This is an archive of the discontinued LLVM Phabricator instance.

AMDGPU: Implement SGPR spilling with scalar stores
ClosedPublic

Authored by arsenm on Oct 13 2016, 3:22 AM.

Details

Reviewers
tstellarAMD
Summary

This avoids the nasty problems caused by using
memory instructions that read the exec mask while
spilling / restoring registers used for control flow
masking, but only for VI when these were added.

This always uses the scalar stores when enabled currently,
but it may be better to still try to spill to a VGPR
and use this on the fallback memory path.

The cache also needs to be flushed before wave termination
if a scalar store is used.

Diff Detail

Event Timeline

arsenm updated this revision to Diff 74489.Oct 13 2016, 3:22 AM
arsenm retitled this revision from to AMDGPU: Implement SGPR spilling with scalar stores.
arsenm updated this object.
arsenm added a subscriber: llvm-commits.
nhaehnle added inline comments.Oct 14 2016, 1:45 AM
lib/Target/AMDGPU/SIInsertWaits.cpp
626–627

Please also handle the SI_RETURN case here and below.

arsenm added inline comments.Oct 14 2016, 3:51 AM
lib/Target/AMDGPU/SIInsertWaits.cpp
626–627

I was specifically not handling that, but I guess it isn't a normal function return

nhaehnle added inline comments.Oct 14 2016, 4:29 AM
lib/Target/AMDGPU/SIInsertWaits.cpp
626–627

Yes. The way it's used, we're just concatenating the binaries of multiple shader parts. Only the middle part should ever contain register spills (well, unless you compile with -O0, but we never do that), so it makes sense that all the necessary handling is confined to the shader part where it happens.

arsenm updated this revision to Diff 74711.Oct 14 2016, 10:29 AM
arsenm edited edge metadata.

Handle si_return

arsenm updated this revision to Diff 76270.Oct 28 2016, 4:12 PM
arsenm edited edge metadata.

Fix if offset is 0

One question about the offsets at which spills happen, though this could stay a TODO for now. Apart from that, LGTM.

test/CodeGen/AMDGPU/si-spill-sgpr-stack.ll
27–37

I'm a bit surprised by the offsets as they seem too far apart. I guess the offset allocation assumes VGPR spilling, and this is a TODO to be fixed later? Should probably be mentioned here in the test and in the appropriate location in the code.

arsenm added inline comments.Nov 7 2016, 11:24 AM
test/CodeGen/AMDGPU/si-spill-sgpr-stack.ll
27–37

The offsets need to be multiplied by the wave size, so they end up looking big. It would be a code size improvement to use the previous one when splitting the spill (although this is mitigated by using the wider instructions in the follow up patch)

I guess the comment on D26005 about leaving 63 elements wasted belongs here? It would be nice to have a TODO about this here, since it seems to be just an arbitrary limitation of how the spill slots are currently allocated.

I guess the comment on D26005 about leaving 63 elements wasted belongs here? It would be nice to have a TODO about this here, since it seems to be just an arbitrary limitation of how the spill slots are currently allocated.

D26104 is the patch to use the wide stores which fixes this

tstellarAMD accepted this revision.Nov 11 2016, 4:23 PM
tstellarAMD edited edge metadata.

LGTM.

This revision is now accepted and ready to land.Nov 11 2016, 4:23 PM
arsenm closed this revision.Nov 13 2016, 10:35 AM

r286766
━━━━
What is needed:
According to the code review page, what must happen before wave termination when a scalar store is used?

Raw data:
━━━━
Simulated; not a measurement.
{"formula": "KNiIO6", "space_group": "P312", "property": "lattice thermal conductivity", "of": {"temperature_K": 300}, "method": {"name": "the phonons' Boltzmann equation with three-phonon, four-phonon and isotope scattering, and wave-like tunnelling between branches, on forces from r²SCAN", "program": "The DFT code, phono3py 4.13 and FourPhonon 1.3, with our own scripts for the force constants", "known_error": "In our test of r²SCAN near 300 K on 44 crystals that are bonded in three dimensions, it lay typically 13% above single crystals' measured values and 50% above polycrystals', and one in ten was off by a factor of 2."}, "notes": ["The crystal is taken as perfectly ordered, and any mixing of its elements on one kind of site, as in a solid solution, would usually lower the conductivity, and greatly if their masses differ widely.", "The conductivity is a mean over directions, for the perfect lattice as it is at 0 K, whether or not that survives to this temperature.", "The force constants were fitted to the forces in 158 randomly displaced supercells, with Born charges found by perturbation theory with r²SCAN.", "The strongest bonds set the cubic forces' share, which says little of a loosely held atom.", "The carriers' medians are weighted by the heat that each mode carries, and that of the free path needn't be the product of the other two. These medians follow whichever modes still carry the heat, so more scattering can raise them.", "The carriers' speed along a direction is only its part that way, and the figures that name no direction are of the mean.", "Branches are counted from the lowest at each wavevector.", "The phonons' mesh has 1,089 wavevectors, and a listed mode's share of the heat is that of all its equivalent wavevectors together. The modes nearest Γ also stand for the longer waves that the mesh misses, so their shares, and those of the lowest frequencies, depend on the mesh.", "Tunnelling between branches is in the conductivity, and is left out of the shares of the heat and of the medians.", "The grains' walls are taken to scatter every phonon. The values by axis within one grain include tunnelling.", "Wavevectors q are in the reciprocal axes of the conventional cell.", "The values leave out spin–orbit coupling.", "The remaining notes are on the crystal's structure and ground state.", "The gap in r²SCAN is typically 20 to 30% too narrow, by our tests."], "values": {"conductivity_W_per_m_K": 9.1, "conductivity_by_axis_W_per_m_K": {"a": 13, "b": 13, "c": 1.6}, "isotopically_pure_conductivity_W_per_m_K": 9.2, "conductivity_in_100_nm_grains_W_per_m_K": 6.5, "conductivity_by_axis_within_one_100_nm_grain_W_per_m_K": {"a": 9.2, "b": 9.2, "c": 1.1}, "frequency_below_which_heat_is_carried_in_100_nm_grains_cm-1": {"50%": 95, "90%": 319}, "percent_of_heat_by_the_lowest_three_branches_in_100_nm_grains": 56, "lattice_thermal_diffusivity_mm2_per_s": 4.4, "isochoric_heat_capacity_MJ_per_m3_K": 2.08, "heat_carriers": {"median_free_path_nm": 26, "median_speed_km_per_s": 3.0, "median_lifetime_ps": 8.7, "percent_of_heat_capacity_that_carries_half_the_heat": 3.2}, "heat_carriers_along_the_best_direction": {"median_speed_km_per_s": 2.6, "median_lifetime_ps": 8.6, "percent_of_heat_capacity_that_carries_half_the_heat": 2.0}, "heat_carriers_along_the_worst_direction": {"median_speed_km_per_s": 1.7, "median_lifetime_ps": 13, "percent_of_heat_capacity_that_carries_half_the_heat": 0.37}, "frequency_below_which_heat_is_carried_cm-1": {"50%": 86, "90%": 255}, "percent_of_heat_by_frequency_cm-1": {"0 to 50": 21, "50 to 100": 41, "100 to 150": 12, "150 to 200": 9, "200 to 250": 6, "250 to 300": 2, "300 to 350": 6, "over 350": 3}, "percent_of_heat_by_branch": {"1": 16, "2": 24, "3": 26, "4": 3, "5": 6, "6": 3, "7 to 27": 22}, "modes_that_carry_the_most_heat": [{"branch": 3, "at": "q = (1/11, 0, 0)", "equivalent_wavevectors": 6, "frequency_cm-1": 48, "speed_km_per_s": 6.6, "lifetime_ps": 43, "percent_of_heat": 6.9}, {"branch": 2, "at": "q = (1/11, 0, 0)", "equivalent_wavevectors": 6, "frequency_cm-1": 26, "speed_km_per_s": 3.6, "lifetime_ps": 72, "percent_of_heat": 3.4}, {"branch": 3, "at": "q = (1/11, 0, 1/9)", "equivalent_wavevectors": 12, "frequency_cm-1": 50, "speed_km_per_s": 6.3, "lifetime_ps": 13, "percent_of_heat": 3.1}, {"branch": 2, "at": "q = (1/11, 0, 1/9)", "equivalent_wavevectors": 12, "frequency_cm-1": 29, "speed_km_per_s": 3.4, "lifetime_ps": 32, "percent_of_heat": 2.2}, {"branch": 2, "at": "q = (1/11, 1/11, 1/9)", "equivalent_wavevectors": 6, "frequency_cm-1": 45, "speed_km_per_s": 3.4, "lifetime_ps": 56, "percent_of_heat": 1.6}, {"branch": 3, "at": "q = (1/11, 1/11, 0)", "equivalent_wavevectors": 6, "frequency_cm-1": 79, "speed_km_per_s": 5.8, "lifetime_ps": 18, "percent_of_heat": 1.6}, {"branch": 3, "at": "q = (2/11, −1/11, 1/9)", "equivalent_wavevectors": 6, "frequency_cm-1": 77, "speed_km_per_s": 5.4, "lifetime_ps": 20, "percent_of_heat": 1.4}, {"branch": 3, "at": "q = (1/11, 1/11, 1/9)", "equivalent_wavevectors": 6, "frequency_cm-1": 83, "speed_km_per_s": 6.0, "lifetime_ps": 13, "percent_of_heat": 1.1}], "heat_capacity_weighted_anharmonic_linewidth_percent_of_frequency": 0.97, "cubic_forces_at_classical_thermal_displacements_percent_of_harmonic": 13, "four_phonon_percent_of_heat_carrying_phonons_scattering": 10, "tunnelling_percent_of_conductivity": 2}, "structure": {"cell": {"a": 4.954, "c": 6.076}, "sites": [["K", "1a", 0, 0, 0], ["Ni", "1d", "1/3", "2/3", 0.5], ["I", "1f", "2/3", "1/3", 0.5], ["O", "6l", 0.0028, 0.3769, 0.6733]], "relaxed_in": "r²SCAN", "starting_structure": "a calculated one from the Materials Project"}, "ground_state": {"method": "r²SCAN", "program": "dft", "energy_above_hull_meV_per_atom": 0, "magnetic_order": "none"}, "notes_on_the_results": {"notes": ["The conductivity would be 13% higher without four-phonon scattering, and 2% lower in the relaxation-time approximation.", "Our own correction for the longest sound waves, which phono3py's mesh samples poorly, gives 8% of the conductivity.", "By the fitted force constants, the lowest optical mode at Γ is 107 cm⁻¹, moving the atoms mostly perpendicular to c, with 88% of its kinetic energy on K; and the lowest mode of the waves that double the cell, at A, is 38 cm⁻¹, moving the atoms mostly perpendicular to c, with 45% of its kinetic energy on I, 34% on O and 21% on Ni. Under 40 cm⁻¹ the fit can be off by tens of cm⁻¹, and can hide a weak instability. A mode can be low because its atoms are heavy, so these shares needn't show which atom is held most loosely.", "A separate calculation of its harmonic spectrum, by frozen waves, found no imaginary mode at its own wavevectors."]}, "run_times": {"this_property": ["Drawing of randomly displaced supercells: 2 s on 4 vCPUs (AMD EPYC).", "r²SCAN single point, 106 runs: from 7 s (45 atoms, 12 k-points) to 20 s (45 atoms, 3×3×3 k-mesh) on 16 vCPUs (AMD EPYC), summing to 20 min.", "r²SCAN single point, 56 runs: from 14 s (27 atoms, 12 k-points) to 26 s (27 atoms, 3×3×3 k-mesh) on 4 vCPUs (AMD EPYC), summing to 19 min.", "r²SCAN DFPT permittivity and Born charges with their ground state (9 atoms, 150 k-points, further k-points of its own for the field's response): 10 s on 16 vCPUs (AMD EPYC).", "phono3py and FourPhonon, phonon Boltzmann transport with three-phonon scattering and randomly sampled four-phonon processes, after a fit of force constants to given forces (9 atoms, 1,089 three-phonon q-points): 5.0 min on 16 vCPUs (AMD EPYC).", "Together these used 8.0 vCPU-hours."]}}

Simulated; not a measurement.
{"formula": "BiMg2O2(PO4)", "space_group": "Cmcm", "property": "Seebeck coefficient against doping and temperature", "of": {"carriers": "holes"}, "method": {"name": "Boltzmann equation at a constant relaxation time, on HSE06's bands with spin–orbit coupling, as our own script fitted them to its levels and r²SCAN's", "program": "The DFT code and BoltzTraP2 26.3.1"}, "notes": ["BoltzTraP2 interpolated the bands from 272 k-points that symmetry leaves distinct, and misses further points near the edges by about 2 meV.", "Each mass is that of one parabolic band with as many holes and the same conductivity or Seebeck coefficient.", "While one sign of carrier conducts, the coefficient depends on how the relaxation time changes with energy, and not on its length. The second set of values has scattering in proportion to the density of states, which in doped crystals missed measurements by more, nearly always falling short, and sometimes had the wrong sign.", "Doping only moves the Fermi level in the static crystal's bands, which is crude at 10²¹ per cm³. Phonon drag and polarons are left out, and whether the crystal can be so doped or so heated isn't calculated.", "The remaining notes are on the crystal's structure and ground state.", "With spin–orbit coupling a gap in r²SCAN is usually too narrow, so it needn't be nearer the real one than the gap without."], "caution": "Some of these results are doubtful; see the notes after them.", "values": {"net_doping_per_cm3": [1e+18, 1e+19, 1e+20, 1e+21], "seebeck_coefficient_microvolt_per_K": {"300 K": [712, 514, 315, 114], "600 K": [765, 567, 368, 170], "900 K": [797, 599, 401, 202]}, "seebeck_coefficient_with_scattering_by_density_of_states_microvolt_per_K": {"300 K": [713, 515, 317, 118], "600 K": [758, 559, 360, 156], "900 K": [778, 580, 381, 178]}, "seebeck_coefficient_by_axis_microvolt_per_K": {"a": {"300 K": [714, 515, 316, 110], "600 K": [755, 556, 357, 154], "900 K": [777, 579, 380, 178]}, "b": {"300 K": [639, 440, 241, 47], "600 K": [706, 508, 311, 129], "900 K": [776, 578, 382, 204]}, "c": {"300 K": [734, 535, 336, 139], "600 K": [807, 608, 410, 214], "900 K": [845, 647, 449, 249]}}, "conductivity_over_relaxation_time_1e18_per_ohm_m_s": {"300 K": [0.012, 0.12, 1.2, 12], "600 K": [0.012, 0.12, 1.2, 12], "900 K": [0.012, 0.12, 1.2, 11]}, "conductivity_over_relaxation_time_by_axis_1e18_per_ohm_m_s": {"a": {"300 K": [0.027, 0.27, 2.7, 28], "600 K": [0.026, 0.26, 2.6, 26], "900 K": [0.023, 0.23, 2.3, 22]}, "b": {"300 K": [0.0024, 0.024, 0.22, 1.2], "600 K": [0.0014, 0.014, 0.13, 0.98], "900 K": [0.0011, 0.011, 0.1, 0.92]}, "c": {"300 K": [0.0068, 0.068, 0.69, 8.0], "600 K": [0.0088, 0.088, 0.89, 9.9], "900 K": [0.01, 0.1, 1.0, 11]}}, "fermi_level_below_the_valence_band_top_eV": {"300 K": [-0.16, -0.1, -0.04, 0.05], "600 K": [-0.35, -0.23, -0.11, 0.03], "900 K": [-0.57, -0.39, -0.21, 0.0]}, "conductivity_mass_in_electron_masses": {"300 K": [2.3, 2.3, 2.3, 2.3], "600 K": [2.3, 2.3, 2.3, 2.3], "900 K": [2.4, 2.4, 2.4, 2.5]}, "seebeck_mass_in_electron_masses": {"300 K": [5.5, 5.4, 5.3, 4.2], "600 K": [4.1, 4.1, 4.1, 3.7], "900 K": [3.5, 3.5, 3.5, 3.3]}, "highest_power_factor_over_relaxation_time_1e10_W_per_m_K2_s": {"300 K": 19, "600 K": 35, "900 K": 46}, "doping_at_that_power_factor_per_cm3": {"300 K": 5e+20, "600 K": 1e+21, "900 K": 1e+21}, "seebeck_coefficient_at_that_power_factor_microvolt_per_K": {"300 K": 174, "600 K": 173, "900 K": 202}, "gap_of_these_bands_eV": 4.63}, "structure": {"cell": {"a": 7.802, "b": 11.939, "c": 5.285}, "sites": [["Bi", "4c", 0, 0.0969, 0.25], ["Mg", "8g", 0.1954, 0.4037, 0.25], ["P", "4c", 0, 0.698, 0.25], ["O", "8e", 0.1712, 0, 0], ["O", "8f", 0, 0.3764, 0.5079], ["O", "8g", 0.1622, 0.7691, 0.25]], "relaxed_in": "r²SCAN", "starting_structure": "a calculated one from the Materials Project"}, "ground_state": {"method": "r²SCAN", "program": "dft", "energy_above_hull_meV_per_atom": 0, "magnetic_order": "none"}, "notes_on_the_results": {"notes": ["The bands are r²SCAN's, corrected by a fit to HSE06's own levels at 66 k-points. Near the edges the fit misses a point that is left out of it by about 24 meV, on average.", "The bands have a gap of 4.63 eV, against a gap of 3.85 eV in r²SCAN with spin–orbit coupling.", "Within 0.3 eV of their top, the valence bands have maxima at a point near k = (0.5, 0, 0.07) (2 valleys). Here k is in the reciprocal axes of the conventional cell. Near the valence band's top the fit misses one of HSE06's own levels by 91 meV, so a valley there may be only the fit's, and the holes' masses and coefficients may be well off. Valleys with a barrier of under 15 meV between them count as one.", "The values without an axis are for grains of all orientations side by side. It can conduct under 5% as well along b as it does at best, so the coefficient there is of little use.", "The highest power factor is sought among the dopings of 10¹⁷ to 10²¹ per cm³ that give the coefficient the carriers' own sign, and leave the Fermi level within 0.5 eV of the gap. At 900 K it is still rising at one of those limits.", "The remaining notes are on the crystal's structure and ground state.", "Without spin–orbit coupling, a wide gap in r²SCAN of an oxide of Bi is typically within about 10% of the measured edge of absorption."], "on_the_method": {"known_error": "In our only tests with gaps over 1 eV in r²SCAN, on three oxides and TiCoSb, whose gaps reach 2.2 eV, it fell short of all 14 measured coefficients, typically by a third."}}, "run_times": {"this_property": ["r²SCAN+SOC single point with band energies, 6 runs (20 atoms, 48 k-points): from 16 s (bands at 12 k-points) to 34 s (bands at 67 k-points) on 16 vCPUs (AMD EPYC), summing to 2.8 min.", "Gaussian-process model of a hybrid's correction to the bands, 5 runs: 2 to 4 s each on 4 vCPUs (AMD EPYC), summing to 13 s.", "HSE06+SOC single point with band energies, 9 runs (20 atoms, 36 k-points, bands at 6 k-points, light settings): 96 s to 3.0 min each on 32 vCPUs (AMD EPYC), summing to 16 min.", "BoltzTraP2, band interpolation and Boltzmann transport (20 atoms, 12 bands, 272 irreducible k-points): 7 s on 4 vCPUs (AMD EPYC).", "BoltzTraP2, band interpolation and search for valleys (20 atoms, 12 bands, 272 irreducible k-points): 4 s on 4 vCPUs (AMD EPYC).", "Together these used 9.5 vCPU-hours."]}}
━━━━
Written response:
The cache must be flushed before wave termination.